Administrators, parents and students grinned through the first day back, embracing the return of classes while tackling complications brought on by a natural disaster.
Carranza said about 270 teachers were affected by flooding, leaving some unable to return Monday. In many cases, staffers from schools that hadn’t opened yet filled in for co-workers. Carranza said he expects all of those 270 staffers will be able to return by Sept. 25.
Determined to show up
As HISD opened its doors, principals and teachers didn’t know how many of their students would return or how they were affected by the floods.
At Bruce Elementary, northeast of downtown Houston, Principal Raquel Sosa-Gonzalez said the neighborhood surrounding the school seemed abandoned leading up to Monday. She had found some of her students at the George R. Brown Convention Center shelter when she went to check shortly after Harvey’s rains stopped, but was unsure how many of the school’s 550 students would be able to make it to school Monday. She expected about 430 to show up and was floored when her attendance count showed 515 students had arrived Monday.
She said many of the students at her school are refugees from African nations – displaced from their homes when they came to Houston, and then displaced again by floods that washed over their fresh starts.
“Just to see the sheer resilience is truly remarkable,” Sosa-Gonzalez said. “Just to see the smiles on their faces and to see them come in the door.”

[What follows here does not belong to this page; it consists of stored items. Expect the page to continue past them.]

Calculated properties

Within r²SCAN, CoPd2Cu (R-3m) is found to have an average interband contribution to Im(ε) in the 800–2500 nm range of 37.
Within r²SCAN, BiCu4P10 (R3m) is found to have a second-order elastic constant C11 of 151 GPa, a second-order elastic constant C12 of 52.0 GPa, a second-order elastic constant C13 of 45.0 GPa, a second-order elastic constant C33 of 198 GPa, a second-order elastic constant C44 of 54.8 GPa and a second-order elastic constant C14 of 18.4 GPa.
Ra2OAtF (C2/m) was studied in r2SCAN+rVV10, where its dNN(Ra–O) equals 2.62 angstrom, its dNN(Ra–F) equals 2.66 angstrom and its dNN(Ra–At) equals 3.83 angstrom.
TiReSi (P-62m) was studied in r²SCAN, where its modulus of rigidity equals 143 GPa, its E equals 357 GPa, its Poisson's ratio ν equals 0.25, its density ρ equals 10.2 g/cm^3, its bulk modulus equals 236 GPa and its universal elastic anisotropy (AU) equals 0.08.
RbLi6NpO6 (R-3m) was studied in r2SCAN shifted to the HSE06 gap, where its direct-transition absorption onset at α = 1 × 10⁴ cm⁻¹ equals 3.30 eV, its computed absorption onset relative to the band gap equals 0.13 eV, its direct-transition absorption onset at α = 10 × 10⁴ cm⁻¹ equals 5.69 eV, its absorption coefficient at 589 nm from direct transitions equals 0.00 per μm and its theoretical maximum power conversion efficiency of a 0.5 μm thick solar cell from direct absorption equals 1.5 %.
Within r²SCAN, LaSc3Ga4 (Pmma) is found to have an imaginary part of the interband dielectric function at 0.5 eV of 43, an imaginary part of the interband dielectric function at 0.75 eV of 41, an imaginary part of the interband dielectric function at 1 eV of 33, an imaginary part of the interband dielectric function at 1.25 eV of 30, an imaginary part of the interband dielectric function at 1.5 eV of 27 and an imaginary part of the interband dielectric function at 2 eV of 25.
Within r²SCAN, Sr3GaSn2 (Pnma) is found to have a mean Bader basin volume V_Bader of Sr of 23.3 Å^3, a mean Bader basin volume V_Bader of Ga of 31.3 Å^3 and a mean Bader basin volume V_Bader of Sn of 51.6 Å^3.
Within r²SCAN, YbSb2S4 (Pnma) is found to have a computed band gap with SOC of 0.00 eV.
Within r²SCAN, Zn2Au9Ca3 (Immm) is found to have an absorption cross section per unit volume of a small sphere in water from 400 to 700 nm of 28 μm²/μm³ and an absorption cross section per unit volume of a small sphere in water from 700 to 1350 nm of 4.3 μm²/μm³.
GaSi3C3N (Pm) was studied in r²SCAN, where its second-order elastic constant C46 equals -0.9 GPa.
CuZr2P (Amm2) was studied in r²SCAN, where its occupation n_4d per Zr atom equals 3.2, its barycentre of the filled part of the Zr 4d band referenced to the Fermi energy equals -2.08 eV, its occupation n_3d per Cu atom equals 9.6, its barycentre of the filled part of the Cu 3d band referenced to the Fermi energy equals -3.78 eV, its occupation n_3p per P atom equals 3.9 and its barycentre of the filled part of the P 3p band referenced to the Fermi energy equals -4.34 eV.
Within r²SCAN, Mg2Bi3Sb3O14 (R-3m) is found to have a ∂Eg/∂p of 14.4 meV/GPa, a computed volume deformation potential of the band gap aV of -2.37 eV, a computed aV (lowest direct gap) of -2.80 eV and a bulk modulus of 165 GPa.
Within r²SCAN, Al2GaIr2CoTi3 (Amm2) is found to have an occupation n_4s per Ga atom of 1.2, a barycentre of the filled part of the Ga 4s band referenced to the Fermi energy of -7.05 eV, an occupation n_4p per Ga atom of 2.5, a barycentre of the filled part of the Ga 4p band referenced to the Fermi energy of -3.28 eV, an occupation n_3p per Al atom of 2.4 and a barycentre of the filled part of the Al 3p band referenced to the Fermi energy of -3.25 eV.
Within r²SCAN, Fe2MgSr4O6S2 (P-4m2) is found to have a cell volume per atom of 16.1 Å³/atom.
OsThSi3 (I4mm) was studied in r²SCAN, where its incompressibility equals 141 GPa.
IrAgRb2Cl6 (Fm-3m) was studied in r2SCAN+rVV10, where its mean Bader basin volume V_Bader of Rb equals 27.2 Å^3, its mean Bader basin volume V_Bader of Ag equals 17.3 Å^3, its mean Bader basin volume V_Bader of Ir equals 14.9 Å^3 and its mean Bader basin volume V_Bader of Cl equals 27.2 Å^3.
VKFr2F6 (R-3m) was studied in HSE06, where its computed smallest direct band-gap energy Eg,dir equals 3.71 eV and its computed band gap with SOC equals 3.69 eV.
Ag2YSr (P4/mmm) was studied in r²SCAN, where its formation energy from the elements equals -0.27 eV atom⁻¹.
Within r²SCAN, MoHoO4F (P2_1/c) is found to have an incompressibility of 96 GPa.
Within r²SCAN, the 193Ir Mössbauer effect in CuIr3Rh2 (C2/c) is found to have a mean IS (vs. metallic Ir) of 0.47 mm/s.
Bi2In4S9 (P21/m) was studied in r2SCAN+rVV10 shifted to the HSE06 gap, where its refractive index n for 589 nm light polarised at 6° to the c axis equals 3.08, its refractive index n for 589 nm light polarised nearly normal to the b–c plane equals 3.13 and its index of refraction along b at a wavelength of 589 nm equals 3.19.
InTlRb2Se4 (I-4) was studied in HSE06, where its computed band gap equals 1.63 eV.
Pd3Hf2Sc (Imma) was studied in r²SCAN, where its hyperbolic bandwidth equals 0.00 eV and its average interband contribution to Im(ε) in the 800–2500 nm range equals 36.
Within r²SCAN, Pt2Sr3Si4 (C2/m) is found to have a ρλ along the worst axis of 257 ×10⁻¹⁶ Ω m².
Ti2ZrScN4 (P2/m) was studied in r²SCAN, where its N(EF) equals 0.37 per eV per atom.
Within HSE06, MnMg3N3 (P6_3/mmc) is found to have a computed smallest direct band-gap energy Eg,dir of 1.66 eV.
Within r²SCAN, Y4Ru2In5 (P2/m) is found to have an orbital-resolved DOS at EF for Y 4d (eV⁻¹ per Y atom) of 0.55, an orbital-resolved DOS at EF for Ru 4d (eV⁻¹ per Ru atom) of 0.94, an orbital-resolved DOS at EF for In 5s (eV⁻¹ per In atom) of 0.049 and an orbital-resolved DOS at EF for In 5p (eV⁻¹ per In atom) of 0.48.
CrTi5(PO4)6 (P1) was studied in r2SCAN+U, where its second-order elastic constant C24 equals -7.2 GPa, its second-order elastic constant C25 equals -1.9 GPa, its second-order elastic constant C26 equals -20.2 GPa, its second-order elastic constant C34 equals -9.6 GPa, its second-order elastic constant C35 equals -18.8 GPa and its second-order elastic constant C36 equals -3.6 GPa.
Within r2SCAN+rVV10, C12H8Cl2CoN4 (Fdd2) is found to have a zz component of the Co electric-field-gradient tensor in its principal axis system of 11.4 ×10²¹ V/m², a ηQ(Co) of 0.88, a magnitude of the Co quadrupole coupling constant of 115 MHz, a highest nuclear quadrupole resonance frequency of cobalt of 22.6 MHz, a zz component of the Cl electric-field-gradient tensor in its principal axis system of -7.16 ×10²¹ V/m² and a ηQ(Cl) of 0.34.
Within r²SCAN, T′-phase CuPr2O4 is found to have a modulus of rigidity of 66.5 GPa, an E of 173 GPa, a Poisson's ratio ν of 0.30, a density ρ of 6.92 g/cm^3, a bulk modulus of 144 GPa and a universal elastic anisotropy (AU) of 0.96. In the lab, it shows a bulk modulus of 160 GPa (powder, 300 K, X-ray diffraction under pressure).
ZnKRb2Cl5 (I4/mcm) was studied in HSE06, where its computed band gap equals 5.75 eV.
Within r²SCAN, ordered Mg3In0.75Ga0.25 (P4/mmm) is found to have a CIE 1976 lightness of 92, a CIELAB a* (+ red, − green) of 2, a color parameter b* of 0.00 and a metric chroma C*ab of 2.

To the south, at Codwell Elementary, 8-year-old Chardrea Hayes couldn’t stop smiling as she scampered to class. During the two-week delay, Chardrea insisted that her mother, Charlotte, drive by Codwell every night so she could see the HISD campus.
“I’m feeling really excited,” she said. “When they said school would start Monday, I really wanted to go.”
New campuses, for now
At Cy-Fair ISD, young people returned to largely unaffected buildings. Only one campus, Moore Elementary, was temporarily closed for repairs. Those students are attending classes at a vacant Cy-Fair ISD campus about two miles away.
Katy ISD, home to about 75,000 students, had two schools temporarily shuttered due to damage.
Students from Creech Elementary, near the heavily flooded Cinco Ranch neighborhood, traveled a mile up the road to a University of Houston satellite campus building. District officials said the formerly vacant facility will be Creech’s home “for the foreseeable future.” Katy ISD officials said they will be adding portable buildings and playground equipment, making minor modifications as needed.
“We have been working on a tremendously short timeline over the past week, and the university has been extremely flexible in helping us to meet the needs of our students and families,” Katy ISD Superintendent Lance Hindt said.
To the northeast in Katy, issues with the building’s water system sent Bear Creek Elementary students to the district’s newest secondary school, Paetow High, about 12 miles away.
Making a positive start
Though Humble ISD resumed classes last week, students at Summer Creek and Kingwood high schools were scheduled for their first day Monday. The two student bodies will be sharing Summer Creek’s building, alternating morning and afternoon shifts, after Kingwood’s campus sustained damage that could keep it closed all year.
Trey Kraemer, Humble ISD’s assistant superintendent of high schools, said traffic issues caused commutes of 30 to 50 minutes for some Kingwood students. But once the kids arrived, the student bodies mixed seamlessly, he said. Kingwood students were greeted by welcome signs peppered along the route to school, and Summer Creek students received thank-you notes from the new denizens.
“When I greeted (Kingwood) kids coming off the bus, they were very happy that they’ve been able to remain together,” Kraemer said. “I think that cohesiveness of being here with their classmates, being here with their teachers, that’s really important to them.”
Students found teachers and administrators eager to welcome them back at every school. They included Codwell Elementary staffer Demitra Cain, who waited outside the campus Monday with outstretched arms.
“I’ve given out over 200 hugs this morning,” she said. “You don’t know what they’ve all been through. I want to give them something positive when they get here so they have a great start to their day.”